• _Requirement_
The expected output is the first line of the data below and every line after it, up to and including the line containing "Q: What does rev-vdW-DF2", each reproduced exactly.

[Saved data entries]
┌──

Simulation summary

Task: estimate the r2SCAN result for GeSSnTe (I$\bar{4}$m2).
Answer: 589 nm reflectivity 68.10 %, 589 nm refractive index 4.371, optical constant k at λ = 589 nm 5.095, 193 nm refractive index 1.119 and optical constant k at λ = 193 nm 1.474

Q: What does rev-vdW-DF2 give for Hf$_2$S$_6$V (R$\bar{3}$) (at 2 GPa)?
A: The 589 nm reflectivity is 37.52 %, the 589 nm refractive index is 2.926, the 193 nm refractive index is 2.244 and the optical constant k at λ = 193 nm is 1.604.

Task: estimate the PBEsol result for O$_6$Sc$_3$V (R3).
Answer: 589 nm reflectivity 17.43 %, 589 nm refractive index 2.294 and 193 nm refractive index 2.256

Q: What does r2SCAN give for AgCu$_5$Ru$_2$ (P3m1) (-1.5% uniaxial strain along [0001])?
A: The 589 nm reflectivity is 67.03 %, the 589 nm refractive index is 2.449, the optical constant k at λ = 589 nm is 4.221, the 193 nm refractive index is 1.052 and the optical constant k at λ = 193 nm is 1.866.

Q: What does SOGGA give for B$_3$InNP$_3$ (Pm)?
A: The 589 nm reflectivity is 37.93 %, the 193 nm refractive index is 1.552 and the optical constant k at λ = 193 nm is 2.275.

Q: What does r2SCAN+D3(BJ) give for TaS2 (R-3m) (at 6 GPa)?
A: The 589 nm reflectivity is 42.94 %, the 589 nm refractive index is 1.702, the optical constant k at λ = 589 nm is 2.152, the 193 nm refractive index is 2.678 and the optical constant k at λ = 193 nm is 1.979.

Q: What does r2SCAN give for Cu$_4$MgMnZn$_2$ (P4/mmm)?
A: The 589 nm reflectivity is 73.89 %, the 589 nm refractive index is 1.479, the optical constant k at λ = 589 nm is 4.064, the 193 nm refractive index is 0.917 and the optical constant k at λ = 193 nm is 1.831.

Q: What does r2SCAN give for AgCuO$_4$Se (I$\bar{4}$) (on the lattice of AgCuSO4)?
A: The 589 nm reflectivity is 15.72 %, the 589 nm refractive index is 1.901, the optical constant k at λ = 589 nm is 0.778, the 193 nm refractive index is 1.751 and the optical constant k at λ = 193 nm is 0.885.

Q: What does BEEF-vdW give for NiSeS (P213)?
A: The 589 nm reflectivity is 52.93 %, the 589 nm refractive index is 3.141, the optical constant k at λ = 589 nm is 3.090, the 193 nm refractive index is 1.979 and the optical constant k at λ = 193 nm is 1.583.

Q: What does PBEsol give for Al$_3$NiTi (P3m1)?
A: The 589 nm reflectivity is 43.71 %, the 589 nm refractive index is 2.785, the optical constant k at λ = 589 nm is 2.338, the 193 nm refractive index is 1.135 and the optical constant k at λ = 193 nm is 2.498.

Q: What does r2SCAN give for B$_4$GaHf (Immm) (on the lattice of AlGaB4)?
A: The 589 nm reflectivity is 52.00 %, the 589 nm refractive index is 2.988, the optical constant k at λ = 589 nm is 2.999, the 193 nm refractive index is 1.949 and the optical constant k at λ = 193 nm is 2.357.

Task: estimate the MS1 result for Al$_4$CuPt$_3$ (Pmmm).
Answer: 589 nm reflectivity 63.62 %, 589 nm refractive index 2.423, optical constant k at λ = 589 nm 3.864, 193 nm refractive index 1.920 and optical constant k at λ = 193 nm 1.824

Task: estimate the r2SCAN result for In5AlP3Sb3 (P3m1).
Answer: 589 nm reflectivity 36.88 %, 589 nm refractive index 3.940, optical constant k at λ = 589 nm 0.751, 193 nm refractive index 1.031 and optical constant k at λ = 193 nm 2.350

Q: What does PBEsol give for AlAs2GaN4 (I-4) (on the lattice of AlIn2GaN4)?
A: The 589 nm reflectivity is 32.51 %, the 589 nm refractive index is 2.454, the optical constant k at λ = 589 nm is 1.617, the 193 nm refractive index is 2.057 and the optical constant k at λ = 193 nm is 2.108.

Task: estimate the PBEsol result for AuZn$_5$ (Cmmm).
Answer: 589 nm reflectivity 85.05 %, 589 nm refractive index 1.294, optical constant k at λ = 589 nm 5.418 and optical constant k at λ = 193 nm 1.852

Task: estimate the r2SCAN result for PtCo3Al4 (P4/mmm) (+0.75% uniaxial strain along [110]).
Answer: 589 nm reflectivity 45.92 %, 589 nm refractive index 2.530, optical constant k at λ = 589 nm 2.500, 193 nm refractive index 2.381 and optical constant k at λ = 193 nm 2.170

At the GGA-PBEsol level, K2AuH5 (I4mm) shows a volume of 16.7 Å³ per atom.

According to GGA-PBEsol, LiSi2Sb3 (Imm2) has a bulk modulus of 37 GPa.

According to MACE-MPA-0 (machine-learned potential), InGaBi2O8 (P-1) has a bulk modulus of 121 GPa.

According to r²SCAN, RbTlInNbTe4 (I222) has an energy of formation of -0.59 eV per atom.

At the MACE-MPA-0 (machine-learned potential) level, CsAuCaTe2 (Cmme) shows an energy of formation of -1.04 eV per atom.

According to GGA-PBEsol, Ti3Pb (Cmcm) (remark: without LO-TO splitting) has a top optical phonon of 270 cm⁻¹.

According to HSE, RhInO4 (P2_1/c) (remark: doubtful: a missing or small moment may come from starting with too little spin, or none) has a theoretical band gap of 0.46 eV.

At the r²SCAN+SOC level, K2CdGeS4 (I-4) (keeping the K2CdGeSe4 lattice) shows a theoretical band gap of 2.41 eV.

At the GGA-PBEsol level, Al3As2Sb (Imm2) (remark: doubtful) shows a hole mass (harmonic mean over directions) of 0.217 m_e.

At the revTPSS level, PdNi2Ga (P4/mmm) (-0.8% biaxial strain parallel to (110)) shows a net moment of 0.21 μB per atom.

According to GGA-PBEsol, In2TaNbO8 (P2) (+1.5% biaxial strain parallel to (010)) (remark: without LO-TO splitting) has a top optical phonon of 783 cm⁻¹.

According to BLYP, IrCuZn4 (P4/mmm) has a density of states within about 0.2 eV of the Fermi level of 0.333 states/eV per atom.

At the r²SCAN+D3(BJ) level, Ti2Sn3S7Se3 (P3m1) shows an energy of formation of -0.90 eV per atom.

According to GGA-PBEsol, VPd3 (Pm-3m) (+2.4% biaxial strain in the (111) plane) (remark: not the ground state) has a density of states within about 0.2 eV of the Fermi level of 1.187 states/eV per atom, a mean Fermi velocity of 2.137 10⁵ m/s, a spin polarisation near the Fermi level of 88.62 %, a largest spin moment on one atom of 1.365 μB, an energy relative to the unstrained cell of 19.57 meV/atom and a mean in-plane stress, positive in tension of 8.677 GPa.

According to r²SCAN-L, Pb2HgSe2Te (P-3m1) has a volume of 29.5 Å³ per atom.

According to BEEF-vdW, rock-salt columbium carbide (Fm-3m) (ε = +2.25% along [111], all other strain components zero) has a density of states within about 0.2 eV of the Fermi level of 0.387 states/eV per atom, a mean Fermi velocity of 7.668 10⁵ m/s, an energy relative to the unstrained cell of 8.536 meV/atom and a uniaxial stress, positive in tension of 11.03 GPa.

According to GGA-PBEsol, Pd3Si (Pm-3m) (keeping the Ni3Si lattice) has a lowest optical phonon at the zone centre (negative if imaginary) of 236.7 cm⁻¹.

According to revTPSS, TiRhCuGa (F-43m) (keeping the TiRhCuSn lattice) has a theoretical band gap of 0.00 eV.

At the HSE level, Ta2Zr5 (I4/mmm) shows an energy of formation of 0.11 eV per atom.

At the r²SCAN level, BaSrSi (Pnma) shows an elastic Debye temperature of 208.4 K.

According to HSE, ZnScInSSe3 (P1) has a mean distance from Sc to its 4 nearest neighbours of 2.550 Å.

At the GGA-PBEsol level, La2Co4SbAs3 (Amm2) shows an energy of formation of -0.72 eV per atom.

According to GGA-PBEsol, TiCuAl4 (Amm2) (remark: without LO-TO splitting) has a top optical phonon of 359 cm⁻¹.

At the MACE-MPA-0 (machine-learned potential) level, Sr2Ni2In5Sn (C2) shows an energy of formation of -0.34 eV per atom.

According to GAM, MgZnGe (F-43m) has a volume of 20.6 Å³ per atom.

At the DFT-LDA level, potassium metatantalate (Pm-3m) shows a theoretical band gap of 2.07 eV. In the lab, it shows a band gap of 3.6 eV (n-type).

According to DFT-LDA, Cu2ZnSnS2Te2 (Fmm2) (at 8 GPa) has a volume of 20.9 Å³ per atom.

At the HSE level, CaCu2GaSi (I4mm) (keeping the CaRh2GaSi lattice) shows a theoretical band gap of 0.00 eV.

According to DFT-LDA, TaNTe (R-3m) (remark: doubtful: it includes the strain energy of another functional's geometry) has an energy of formation of -0.95 eV per atom.

According to r²SCAN, NaTlSeTe (I212121) has an energy of formation of -0.60 eV per atom.

According to r²SCAN, PbZn3Se2STe (Cm) (keeping the CdZn3Se2STe lattice) has a theoretical smallest direct gap of 1.506 eV.

At the HSE level, AlB2-type chromium diboride shows a density of states within about 0.2 eV of the Fermi level of 0.172 states/eV per atom, a spin polarisation near the Fermi level of 6.62 % and a largest spin moment on one atom of 2.477 μB. Experimentally, it has an ordered moment of 0.5 μB (hexagonal C32 (AlB2-type), single crystal, for Cr, neutron scattering).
First-principles data

At the HSE06 level, AcGaO3 (#221) (carriers: holes) shows a HSE06 hole effective mass along the lightest direction of 1.63 m₀, a HSE06-calculated hole mass mh along the highest-mass direction of 1.63 m₀, an assured m*_DOS,h (HSE06) of 3.70 m₀, a hole Fermi surface complexity factor (HSE06) of 7.4, an assured Nv*K* for holes (HSE06) of 2.9 and a smallest HSE06 direct gap between the top two valence bands near the band edge of 0.00 eV.

At the HSE06 level, Mg3TeO6 (#148) (carriers: holes) shows a HSE06 hole effective mass along the lightest direction of 5.68 m₀, a HSE06-calculated hole mass mh along the highest-mass direction of 5.90 m₀, an assured m*_DOS,h (HSE06) of 8.77 m₀, a hole Fermi surface complexity factor (HSE06) of 2.8, an assured Nv*K* for holes (HSE06) of 2.8 and a smallest HSE06 direct gap between the top two valence bands near the band edge of 0.12 eV.

At the HSE06 level, NaGaP (#12) (carriers: holes) shows a HSE06 hole effective mass along the lightest direction of 0.30 m₀, a HSE06-calculated hole mass mh along the highest-mass direction of 1.45 m₀, an assured m*_DOS,h (HSE06) of 1.19 m₀, a hole Fermi surface complexity factor (HSE06) of 2.7, an assured Nv*K* for holes (HSE06) of 2.7 and a smallest HSE06 direct gap between the top two valence bands near the band edge of 0.93 eV.

According to HSE06, Al2GeSe (#122) (carriers: holes) has a HSE06 hole effective mass along the lightest direction of 0.57 m₀, a HSE06-calculated hole mass mh along the highest-mass direction of 0.82 m₀, an assured m*_DOS,h (HSE06) of 1.54 m₀, a hole Fermi surface complexity factor (HSE06) of 6.3, an assured Nv*K* for holes (HSE06) of 1.9 and a smallest HSE06 direct gap between the top two valence bands near the band edge of 0.02 eV.

At the HSE06 level, AgInSeS (#9) (carriers: holes) shows a HSE06 hole effective mass along the lightest direction of 0.41 m₀, a HSE06-calculated hole mass mh along the highest-mass direction of 0.91 m₀, an assured m*_DOS,h (HSE06) of 0.62 m₀, a hole Fermi surface complexity factor (HSE06) of 1.0, an assured Nv*K* for holes (HSE06) of 1.0 and a smallest HSE06 direct gap between the top two valence bands near the band edge of 0.09 eV.

At the HSE06 level, CuCdAlS3 (#21) (carriers: holes) shows a HSE06 hole effective mass along the lightest direction of 1.61 m₀, a HSE06-calculated hole mass mh along the highest-mass direction of 2.43 m₀, an assured m*_DOS,h (HSE06) of 2.28 m₀, a hole Fermi surface complexity factor (HSE06) of 2.2, an assured Nv*K* for holes (HSE06) of 1.6 and a smallest HSE06 direct gap between the top two valence bands near the band edge of 0.03 eV.

At the HSE06 level, BaSn2P2 (P42mc) (carriers: holes) shows a HSE06 hole effective mass along the lightest direction of 0.46 m₀, a HSE06-calculated hole mass mh along the highest-mass direction of 2.06 m₀, a hole density-of-states effective mass (HSE06) of 1.20 m₀, an assured m*_DOS,h (HSE06) of 1.19 m₀, a hole Fermi surface complexity factor (HSE06) of 2.7 and an assured Nv*K* for holes (HSE06) of 2.7.

At the HSE06 level, Ba2InNbO6 (Fm-3m) (carriers: holes) shows a HSE06 hole effective mass along the lightest direction of 2.08 m₀, a HSE06-calculated hole mass mh along the highest-mass direction of 2.08 m₀, an assured m*_DOS,h (HSE06) of 4.24 m₀, a hole Fermi surface complexity factor (HSE06) of 4.7, an assured Nv*K* for holes (HSE06) of 3.4 and a smallest HSE06 direct gap between the top two valence bands near the band edge of 0.00 eV.

According to HSE06, inverse spinel Zn2SnO4 (#91) (carriers: holes) has a HSE06 hole effective mass along the lightest direction of 3.61 m₀, a HSE06-calculated hole mass mh along the highest-mass direction of 5.19 m₀, an assured m*_DOS,h (HSE06) of 8.87 m₀, a hole Fermi surface complexity factor (HSE06) of 7.9, an assured Nv*K* for holes (HSE06) of 3.9 and a smallest HSE06 direct gap between the top two valence bands near the band edge of 0.00 eV.

At the HSE06 level, AgZn2O(BO3) (#14) (carriers: holes) shows a HSE06 hole effective mass along the lightest direction of 1.26 m₀, a HSE06-calculated hole mass mh along the highest-mass direction of 7.30 m₀, an assured m*_DOS,h (HSE06) of 5.61 m₀, a hole Fermi surface complexity factor (HSE06) of 3.9, an assured Nv*K* for holes (HSE06) of 3.2 and a smallest HSE06 direct gap between the top two valence bands near the band edge of 0.00 eV.

At the HSE06 level, MgZn3O4 (#31) (carriers: both) shows a HSE06 hole effective mass along the lightest direction of 2.09 m₀, a HSE06-calculated hole mass mh along the highest-mass direction of 2.93 m₀, an assured m*_DOS,h (HSE06) of 3.45 m₀, a hole Fermi surface complexity factor (HSE06) of 1.6, an assured Nv*K* for holes (HSE06) of 1.6 and a smallest HSE06 direct gap between the top two valence bands near the band edge of 0.02 eV.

└──

• _Answer section_
Simulation summary

Task: estimate the r2SCAN result for GeSSnTe (I$\bar{4}$m2).
Answer: 589 nm reflectivity 68.10 %, 589 nm refractive index 4.371, optical constant k at λ = 589 nm 5.095, 193 nm refractive index 1.119 and optical constant k at λ = 193 nm 1.474

Q: What does rev-vdW-DF2 give for Hf$_2$S$_6$V (R$\bar{3}$) (at 2 GPa)?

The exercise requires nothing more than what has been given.